Wow, has American history come alive for me on this trip! I keep getting insights about how the natural resources attracted native peoples and their subsistence lives, then colonial settlement and their resource-extraction economies. How the labor forces evolved to include more nationalities and ethnicities, and the community evolved sociologically. Some settlements were abandoned when the natural resources were spent or the economy changed. Some communities evolved and grew. It’s all so fascinating to understand more of how this country came to be where we are today. Harpers Ferry is one of many similar stories, but is particularly writ large with the scale and strategic importance at its peak and, well, now being a frozen-in-time national park.
Harpers Ferry has the additional distinction of being where John Brown was defeated in a raid on a federal armory, intending to start a slave liberation movement in 1859. Historians widely attribute that the raid and Brown’s trial escalated the tensions that led to the Civil War. Interestingly, it also was the site of the second meeting of the Niagara Movement, the forerunner to the NAACP.
There’s a lot of text in this one, but it’s interesting!!
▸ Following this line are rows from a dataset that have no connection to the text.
{"formula": "one Mo adatom on unpassivated Si(100) with buckled Si–Si dimers in a p(2×2) arrangement", "case": "unreacted adsorbed state", "xc": "DFT-PBEsol", "remark": "the same calculation in r2SCAN+rVV10 missed its lab check", "energy gain on adsorption of an isolated atom, E(slab) + E(free atom) − E(adatom/slab) [eV]": 5.61}
{"formula": "single Cu adatom on monolayer MoS₂", "case": "unreacted adsorbed state", "xc": "r2SCAN+rVV10", "remark": "this method missed its lab check", "energy gain on adsorption of an isolated atom, E(slab) + E(free atom) − E(adatom/slab) [eV]": 1.78}
{"formula": "Ir/Ru(0001) (single adatom, 1 ML H in fcc hollows)", "case": "any adsorbate–surface reaction included", "xc": "DFT-PBEsol", "remark": "the same calculation in r2SCAN+rVV10 missed its lab check; it reacts with the surface, and a lower structure may well be missing", "energy gain on adsorption of an isolated atom, E(slab) + E(free atom) − E(adatom/slab) [eV]": 6.16}
{"formula": "Mg_1/α-Al₂O₃(0001) (adatom on the bare support)", "case": "unreacted adsorbed state", "xc": "rev-vdW-DF2", "remark": "the same calculation in r2SCAN+rVV10 missed its lab check", "energy gain on adsorption of an isolated atom, E(slab) + E(free atom) − E(adatom/slab) [eV]": 1.24}
{"formula": "single Rh adatom on TiN(111), with a full layer of O in the places of the next N, and H on one O in three", "case": "unreacted adsorbed state", "xc": "DFT-PBEsol", "remark": "the same calculation in r2SCAN+rVV10 missed its lab check; rests on an intact structure that is metastable against reacting with the surface; an idealized termination", "energy gain on adsorption of an isolated atom, E(slab) + E(free atom) − E(adatom/slab) [eV]": 2.51}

CsCuCd2Se3 (Ama2, orthorhombic) | r²SCAN+rVV10 | enthalpy of formation -0.76 eV/atom
ScNiGa5 (P4/mmm) | r²SCAN+rVV10 | enthalpy of formation -0.48 eV/atom
pyrite-type osmium ditelluride | r²SCAN+rVV10 | enthalpy of formation -0.15 eV/atom
Cs2Na3(CN2)2(N3) (Cm, monoclinic) | DFT (PBEsol) | enthalpy of formation -0.36 eV/atom
KZnGaCl4 (Pnma, orthorhombic) | DFT (r2SCAN) | enthalpy of formation -1.47 eV/atom
AgOsO3 (Fd-3m, cubic) | DFT (r2SCAN) | enthalpy of formation -0.80 eV/atom
BaNiSn2 (Cmcm, orthorhombic) | DFT (r2SCAN) | enthalpy of formation -0.52 eV/atom
antiperovskite Mg3AsN (Pm-3m, cubic) | DFT (r2SCAN) | enthalpy of formation -0.89 eV/atom
Zr2TiSi (I-4, tetragonal) | DFT (PBE) | enthalpy of formation -0.47 eV/atom
MgMo3SeS3 (P-1, triclinic) | DFT (r2SCAN) | enthalpy of formation -0.95 eV/atom
Tc5ZnGa3Si6 (Cm, monoclinic) | DFT (r2SCAN) | enthalpy of formation -0.48 eV/atom
CaZn(SCN)4 (P-1, triclinic) | DFT (r2SCAN) | enthalpy of formation -0.21 eV/atom
Ca2HgBr6 (P-31m, trigonal) | DFT (PBE) | enthalpy of formation -1.46 eV/atom
RbWSbO6 (Ima2, orthorhombic) | DFT (r2SCAN) | enthalpy of formation -2.08 eV/atom
KAgNb2O6 (R3, rhombohedral) | DFT (r2SCAN) | enthalpy of formation -2.42 eV/atom
SiNF (Pca21, orthorhombic) | r²SCAN+D4 | enthalpy of formation -2.22 eV/atom
AgHgNO3 (P-6m2, hexagonal) | HSE06+D3 | enthalpy of formation -0.13 eV/atom
strontium metaniobate (R3, rhombohedral) | DFT (r2SCAN) | enthalpy of formation -3.06 eV/atom
TcBe3 (P63/mmc, hexagonal) | DFT (r2SCAN) | enthalpy of formation -0.21 eV/atom
Sc3CdN (Pm-3m, cubic) | DFT (PBEsol) | enthalpy of formation -1.08 eV/atom
PtCdSn (F-43m) | DFT (PBE) | enthalpy of formation -0.40 eV/atom
CaAuP (P63/mmc, hexagonal) | r²SCAN+rVV10 | enthalpy of formation -1.00 eV/atom
Ba2SrIn2O6 (I4/mmm, tetragonal) | r²SCAN+rVV10 | enthalpy of formation -2.51 eV/atom
Zn2H2(BF4)F (Cm, monoclinic) | DFT (r2SCAN) | enthalpy of formation -1.96 eV/atom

- Industries in Harpers Ferry included: cotton mills, flour mills, saw mill, iron foundry, oil mill, machine shop, blacksmith, tannery, wagon making, barrel making and rifle works.
- Railroad bridge over the Potomac River, where it meets with the Shenandoah River.
- Harpers Ferry is also in the mid-Atlantic region where African Americans both free and slaves were both significantly present in the same communities, creating a powerful dynamic. In 1867, Storer College was founded in Harpers Ferry for all races and both genders.
- Shenandoah Street
- Shenandoah Street
- Inside the Dry Goods Store
- Church Street
- The fire engine house that John Brown and his followers used as a fort.
- The Niagara Movement, the civil rights organization founded by W.E.B. DuBois that was a forerunner to the NAACP, held its second meeting at Storer College in 1906.
- And… Harpers Ferry is on the Appalachian Trail!